The play, later turned into a movie, On Golden Pond, was written about Great Pond, in Belgrade Lakes, Maine.
My family has a had a house on Great Pond for 31 years. “House” probably conjures an inaccurate image. It’s merely one room with two partitioned bedrooms. The cabin is on Hoyt’s Island, which sits in the Northwestern corner of the lake, and was largely uninhabited until people started to buy up some of the parcels of land and build when electricity became available for the island within the last decade.
We didn’t opt in for electricity until last year and didn’t miss it, and there is no plumbing. The outhouse is lovely – I say this without a hint of the usual snarkiness or sarcasm – and we bathe in the lake and do dishes in the sink using an old fashioned water pump.
Belgrade Lakes is a bit of a tourist destination, at least insofar as the one country store and one small marina and one real estate office renting houses can handle. It’s a small town. It’s not a place to come if you’re looking for hair braiding and skee ball and salt water taffy and miniature golf.
My memories of our vacations are a sensory grab bag. The smell and hiss of Coleman lanterns. The hot vinyl boat cushions. So many stars in the night sky, here away from the city and so entirely devoid of light pollution, that they are hard to distinguish one from the other. The slap of wake against the dock.

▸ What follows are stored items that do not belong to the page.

Calculated properties

Crystal  Space group  Case  Method  Remark  Result  lab value
W₃MoS₄Te₄  P3m1, trigonal  -  rev-vdW-DF2  -  average volume per atom 21 Å3/atom  -
Ti₂N  I4₁/amd, tetragonal  fixed Mo₂N cell  PBE  -  N(E) within ~0.2 eV of EF 0.605 states/eV per atom  -
RbLaS2  R-3m  +1.6% uniaxial strain along [0001]  PBE+D3(BJ)  -  harmonic mean of the directional hole effective masses 0.713 m₀; E_strained − E_unstrained 1.253 meV atom⁻¹; applied uniaxial stress (σ > 0 for tension) 0.838 GPa  -
WP₂  C2/m, monoclinic  +2.25% shear, axes [010] and [001]  PBEsol  -  N(E) within ~0.2 eV of EF 0.268 states/eV per atom; E_strained − E_unstrained 1.865 meV atom⁻¹; shear stress 1.828 GPa  -
Pb2ZrTiO6  P4mm  -1% biaxial strain in the (100) plane  PBEsol  -  static dielectric constant 161  PbZr0.5Ti0.5O3 (tetragonal perovskite, mainly c-axis oriented, slight rhombohedral content, P4mm): static permittivity 250 (film, along c, 300 K, LCR meter)
MgCdZn₂O₄  Amm2, orthorhombic  -  GW (G0W0 from PBEsol)  -  calculated lowest direct bandgap 1.613 eV  -
Sn₄SeSTe₂  P2/m, monoclinic  -  PBEsol  -  compression modulus 52 GPa  -
Bi₂Sb₂Se₃Te₃  R3m, rhombohedral  (0001) biaxial strain, ε = +1%  PBE+D3(BJ)  -  E_strained − E_unstrained 1.383 meV atom⁻¹; half-trace of the in-plane stress tensor (compression negative) 0.752 GPa  -
InGaO₃  R3c, rhombohedral  ordered, space group R3, 100% unlike pairs  HSE06@PBE  -  calculated bandgap energy 3.0 eV  InGaO3 (β-Ga2O3 type, C2/m): band gap 3.3 eV (approximate)
Mn₅FeSn₂  Amm2, orthorhombic  under uniaxial strain of +2% in the [010] direction  PET-OMat-S (machine-learned potential)  -  E_strained − E_unstrained 3.433 meV atom⁻¹; applied uniaxial stress (σ > 0 for tension) 4.065 GPa  -
CoPtPd2Si4  Pm  -  PBE  -  average nearest-neighbor distance at the 10-coordinate Pd site 2.666 Å  -
rutile VO₂  P4₂/mnm, tetragonal  under uniaxial strain of -1% in the [001] direction  PBEsol  -  N(E) within ~0.2 eV of EF 0.505 states/eV per atom; spin polarisation near the Fermi level 79.08 %; maximum spin magnetic moment on a single atom 0.983 μ_B; E_strained − E_unstrained 1.122 meV atom⁻¹; applied uniaxial stress (σ > 0 for tension) -3.484 GPa  -
Zn₂SSe  P3m1, trigonal  ordered, space group P3m1, 12% unlike pairs  PBE  -  average volume per atom 22 Å3/atom  -
AgAl5Se8  F-43m  -  PBE  -  cell length a 10.79 Å; theoretical density 4.618 g/cm3; avg. NN distance rNN 2.507 Å; shortest bond length from Se to its first coordination sphere 2.503 Å; distance from Se to its farthest first-shell neighbor 2.690 Å  -
HfSnS₄  P2/m, monoclinic  -  optB88-vdW  without LO-TO splitting  maximum zone-center phonon frequency (no LO-TO splitting) 318 cm-1  -
Fe  Fm-3m, cubic  -  SCAN  doubtful  maximum spin magnetic moment on a single atom 2.807 μ_B  Fe (γ (fcc)): ordered moment 0.7 μB (for Fe, precipitates in fcc copper, 1.5-4.6 K, neutron diffraction)
ThCN  C2/m  +2% biaxial strain in the (100) plane, other dimensions held  HSE06  -  calculated lowest direct bandgap 3.151 eV  -
HfTiV2O8  P2  -  PW91  -  N(E) within ~0.4 eV of EF 0.378 states/eV per atom; spin polarisation near the Fermi level 98.80 %; maximum spin magnetic moment on a single atom 1.071 μ_B  -
FeSbI  Pmn2₁, orthorhombic  -  PBE  -  lowest ω_opt(Γ) (< 0 if imaginary) 90.80 cm-1  -
SnGe  R-3m  +1% biaxial strain in the (0001) plane  revTPSS  -  N(E) within ~0.2 eV of EF 0.181 states/eV per atom; mean carrier speed at the Fermi energy 5.180 10⁵ m/s; E_strained − E_unstrained 1.610 meV atom⁻¹; half-trace of the in-plane stress tensor (compression negative) 0.870 GPa  -
rock salt NaH  -  (001) biaxial strain, ε = -1%  SevenNet-0 (machine-learned potential)  -  E_strained − E_unstrained 0.359 meV atom⁻¹; half-trace of the in-plane stress tensor (compression negative) -0.416 GPa  -
HfSn₂GeO₈  Pmmm, orthorhombic  (100) biaxial strain, ε = -0.8%  PBE0@PBE  -  calculated lowest direct bandgap 3.836 eV  -
Al₅P₃As₂  R3m, rhombohedral  (0001) biaxial strain, ε = +3%  PBEsol  -  cell length a 4.045 Å; c lattice constant 47.35 Å; theoretical density 2.804 g/cm3; avg. NN distance rNN 2.404 Å; shortest bond length from P to its first coordination sphere 2.373 Å; distance from P to its farthest first-shell neighbor 2.441 Å  -
In₄GaAlN₆  Cm, monoclinic  -  HSE06@PBE  -  calculated bandgap energy 1.4 eV  -
RbAgO  I4/mmm, tetragonal  -  HSE06  -  calculated lowest direct bandgap 2.778 eV  -
Al₈N₅P₃  P3m1, trigonal  -  PET-OMat-S (machine-learned potential)  -  Hill shear modulus 52.59 GPa; E_VRH 138.1 GPa; elastic stiffness c11 197.5 GPa; elastic stiffness c12 64.18 GPa; elastic stiffness c13 88.72 GPa; elastic stiffness c33 239.0 GPa  -
Mg2TlAlI8  Cmmm  -  PBE+D4  doubtful: it includes the strain energy of another functional's geometry  formation energy -1.0 eV atom⁻¹  -
In₃PSb₂  Imm2, orthorhombic  under uniaxial strain of -1.5% in the [100] direction  MACE-MPA-0 (machine-learned potential)  -  average volume per atom 32 Å3/atom  -
SnPbGe₂Se₄  Pm, monoclinic  (001) biaxial strain, ε = +2.25%  rVV10  -  harmonic mean of the directional hole effective masses 0.442 m₀; E_strained − E_unstrained 6.172 meV atom⁻¹; half-trace of the in-plane stress tensor (compression negative) 1.547 GPa  -
GeSi₄C₅  R3m, rhombohedral  -  r2SCAN+D3(BJ)  -  average volume per atom 11 Å3/atom  -
Ti₂TaNbAl₁₂  Pmmm, orthorhombic  under uniaxial strain of -2% in the [100] direction  SevenNet-l3i5 (machine-learned potential)  -  average volume per atom 16 Å3/atom  -
pyrochlore Lu₂Ti₂O₇  -  at p = 8 GPa  PET-MAD-S 1.6 (machine-learned potential)  -  average volume per atom 11 Å3/atom  -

When we were younger, my brother and I spent most of our time in the water. The lake in early July is cold, but kids don’t care about cold when there are rocks to leap off and floats to race on and canoes to paddle. Along the shore of Great Pond, the lake deepens gradually, from beach inwards. But from our island, made of glacial boulders and pine needles composted into soil over centuries, one leap off the dock and you are instantly in 20+ feet of water. We were strong swimmers.
I spend more time by the water than in it these days. Usually watching the float races and judging cannonball splash contests, and sometimes just sitting, reading, or listening and watching.
The lake really hasn’t changed much over thirty years. It is clean water. I have never once had the experience of jumping in and thinking it was too warm. The fishing off our dock is easy going, but I’ve rarely seen a fish swim by. When the ripples or waves blow from the north, the weather will be cooler and dry; when they blow from the south, it will be muggier and hotter, requiring a surreptitious skinny dip before bed. In an otherwise cloudless sky, the anvil-shaped thunderheads will suddenly appear, signaling an oncoming storm and our cue to take the towels and swimsuits from the clothesline and put the cover on the boat. We wait until the last minute to come in out of the water though, because swimming in the rain is a singular pleasure and chances like that don’t just come up every day. Many summers we swim across the lake, as a challenge or as penance if we’ve overdone the requisite lobster dinner the night before - about a half a mile; it’s not as hard as it looks, or else it’s harder. Floating on a raft tethered to the dock, one foot trailing in the green water, a damp paperback held aloft, I read my way through every John D. McDonald Travis McGee novel, and read my way through every August from 1980 until I’d graduated from college.
My feet know where to land on the stony path between dock and cottage and outhouse and now, newer “annex” cottage, built by my husband (then just great friend) and brother twelve years ago. I am startled if I misstep, stubbing a toe or losing my footing. My kids are becoming more sure of themselves on these same paths, and they, too can read the wind on the water and tell you when it’s time to pull the towels off the line.